Written by Michael J. O’Neill, Esq.
We had won a judgment of $433,000 in 2015 in our client’s long-running and ultimately successful case, Scotty Thyng v. City of Quincy et al, Norfolk Superior Court, Civil Action No. 2010-01449. That was after a two-week jury trial for violation of civil rights against five City of Quincy public officials for delaying and blocking our client’s attempts to build a house for more than 10 years. With interest and attorneys’ fees, that judgment came to more than $1.3 million.
The defendant officials then appealed to the Appeals Court. Their principal issue on appeal was whether previous counsel years earlier had served the Complaint within the time required by Rule 4 (j). The Appeals Court in March 2020 rejected that argument and all the defendants’ other arguments. It upheld the judgment and award (except for one claim of violation of substantive due process against one defendant.)
The Appeals Court remanded the case on that sole issue of the damages and attorneys’ fees on account of the vacated claim (to eliminate that from the judgment).
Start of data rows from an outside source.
Compound & Symmetry & System & Method & Remark & Result & experimental value \\
\hline
Li$_3$TaO$_4$ & P2/c, #13 & - & r²SCAN & without LO-TO splitting & ω$_{max}$(Γ) 798 cm-1 & - \\
PtSiS & Pca2$_1$, #29 & p-type carriers & HSE06 + SOC & - & 900 K Seebeck coefficient when doped to 1e+18 carriers per cubic centimeter 726 μV/K; 900 K Seebeck coefficient when doped to 1e+19 carriers per cubic centimeter 528 μV/K; 900 K Seebeck coefficient when doped to 1e+20 carriers per cubic centimeter 332 μV/K; 900 K Seebeck coefficient when doped to 1e+21 carriers per cubic centimeter 154 μV/K & - \\
ScGa2MoO6 & C2/c & at 600 K & r²SCAN+U & - & frequency at 50% cumulative lattice thermal conductivity for 100 nm grains 87 cm-1; frequency at 90% cumulative lattice thermal conductivity for 100 nm grains 240 cm-1 & - \\
double perovskite Sr$_2$GdSbO$_6$ & - & - & r²SCAN & - & convex hull distance ΔE$_{hull}$ 0.0 meV atom⁻¹; cohesion energy 5.61 eV atom⁻¹; density 6.37 g/cc; formation enthalpy with spin-orbit coupling -2.890 eV atom⁻¹ & Sr2GdSbO6 (tetragonal): density 6.42 g/cm³ \\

{"formula": "orthorhombic HClP7F35", "sg": "Amm2", "xc": "r²SCAN+rVV10", "theoretical density [g cm⁻³]": 2.56, "energy relative to competing phases [meV/atom]": 8, "cohesive energy per atom [eV per atom]": 4.07}
{"formula": "orthorhombic MoCu3AsSe3", "sg": "Cmc21", "xc": "r2SCAN", "E_f [eV per atom]": -0.33}
{"formula": "tetragonal Ta2SrO6", "sg": "P4/m", "case": "(111) face", "xc": "r2SCAN", "γ_surf [J m-2]": 1.31}
{"formula": "orthorhombic AlCo3Fe7Mn", "sg": "Pmm2", "xc": "r2SCAN", "shear modulus G [GPa]": 93, "modulus of elasticity in tension [GPa]": 236}
{"formula": "Ti2TaV3C4", "sg": "R-3m", "xc": "r2SCAN", "theoretical density [g cm⁻³]": 7.19, "energy relative to competing phases [meV/atom]": 13, "cohesive energy per atom [eV per atom]": 6.94, "Fermi-level density of states [per eV per atom]": 0.28}
{"formula": "CaAl2O4", "sg": "P21/m", "xc": "r²SCAN+U ΔSCF, scaled to measurement", "Ce³⁺ 4f→5d_1 excitation energy [eV]": 3.41, "E_em(Ce³⁺, 5d → 4f) [eV]": 3.06}
{"formula": "triclinic Bi16Ge3Si9O49", "sg": "P1", "xc": "HSE06", "theoretical band-gap energy [eV]": 4.96}
{"formula": "CuMg2AlTe4", "sg": "I-42m", "case": "interstitial H", "xc": "r²SCAN+rVV10, against HSE06's band edges", "donor ionization energy ΔE_D from the conduction band edge [eV]": 1.56, "acceptor ionization energy ΔE_A from the valence band edge [eV]": 0.98, "depth of the defect's deepest level from the nearer band edge [eV]": 0.98, "formation energy of H_i⁺ at the VBM [eV]": 0.85}
{"formula": "trigonal Mo6WTi21N30", "sg": "P-31m", "xc": "r2SCAN", "mean atomic volume [Å^3/atom]": 9.8}
{"formula": "cubic Pt2La2O7", "sg": "Fd-3m", "xc": "PBEsol", "theoretical density [g cm⁻³]": 9.00, "energy relative to competing phases [meV/atom]": 5}
{"formula": "orthorhombic Ni3Ge2", "sg": "Pmma", "xc": "PBEsol", "E_f [eV per atom]": -0.36}
{"formula": "triclinic VNi7La16O24F16", "sg": "P1", "xc": "r²SCAN+U", "shear modulus G [GPa]": 48, "modulus of elasticity in tension [GPa]": 125}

Calculated properties

| Formula | Space group | Functional | Computed band-gap energy [eV] |
|---|---|---|---|
| monoclinic RbNaCdO₂ | C2/c, monoclinic | r²SCAN | 1.70 |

According to r2SCAN+rVV10, monoclinic P21/c HfO2 with 12.5% cation-site Bi doping and 3.12% of O sites vacant for charge compensation (unstressed, disorder represented by a single Hf28Bi4O62 quasirandom cell) has a mean Bader charge of Bi of 1.97 e, a mean Bader charge of Hf of 2.72 e and a mean Bader charge of O of -1.36 e.
According to r2SCAN+rVV10, bismuth-doped Hf0.5Zr0.5O2, antipolar orthorhombic phase (Pbca), 18.8% of cation sites doped, 4.69% of oxygen sites vacant as compensation (unstressed, disorder represented by a single Hf13Zr13Bi6O61 quasirandom cell) has a mean Bader charge of Bi of 1.96 e, a mean Bader charge of Hf of 2.72 e, a mean Bader charge of Zr of 2.68 e and a mean Bader charge of O of -1.34 e.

With DFT-HSE06, we obtain for Lu (P63/mmc) (+1.5% uniaxial strain along [11-20]) a lowest zone-center optical phonon frequency (negative if imaginary) of 65.09 cm^-1.

With SevenNet-0 (machine-learned potential), we obtain for La2Pd6In (P-3m1) a B$_{0}$ of 92 GPa.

| compound | system | functional | remark | result |
|---|---|---|---|---|
| amorphous In-Ga-Zn-O (In:Ga:Zn = 4:2:3) | O atom (bonded to 1 In, 1 Ga and 1 Zn; 2.92 Å from the defect) at interstitial H (charge +1; as a hydroxyl; nearest metals Zn at 2.3 Å, Zn at 2.4 Å, In at 2.7 Å, In at 2.8 Å and Ga at 2.9 Å) | LAK on r²SCAN geometries | such values missed their lab check; a learned potential made the glass; the structure isn't a minimum in HSE06; includes a lasting rearrangement of the glass | C_Q (e²qQ/h) of ¹⁷O 4.91 MHz |
| CoCl2(10-14) | reaction Co* + 2 Cl* + 2 NH3(g) → Co vacancy + CoCl2(NH3)2(g) at a top Co atom (originally bonded to 5 Cl), 1.49 nm² cell | HSE06-D3(BJ)//r²SCAN+rVV10 | not checked against measurements; another spin state is close in energy | overall energy of reaction per atom etched 0.72 eV |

The defendants quickly sought reconsideration of the Appeals Court remand, limited to the Rule 4(j) issue (original service of the suit). The Appeals court just as quickly denied reconsideration.
This action leaves our client Mr. Thyng’s Superior Court judgment intact that these four City of Quincy officials violated his equal protection rights with a monetary award plus interest which, as the appeal was pending, has grown to about $1.75 million.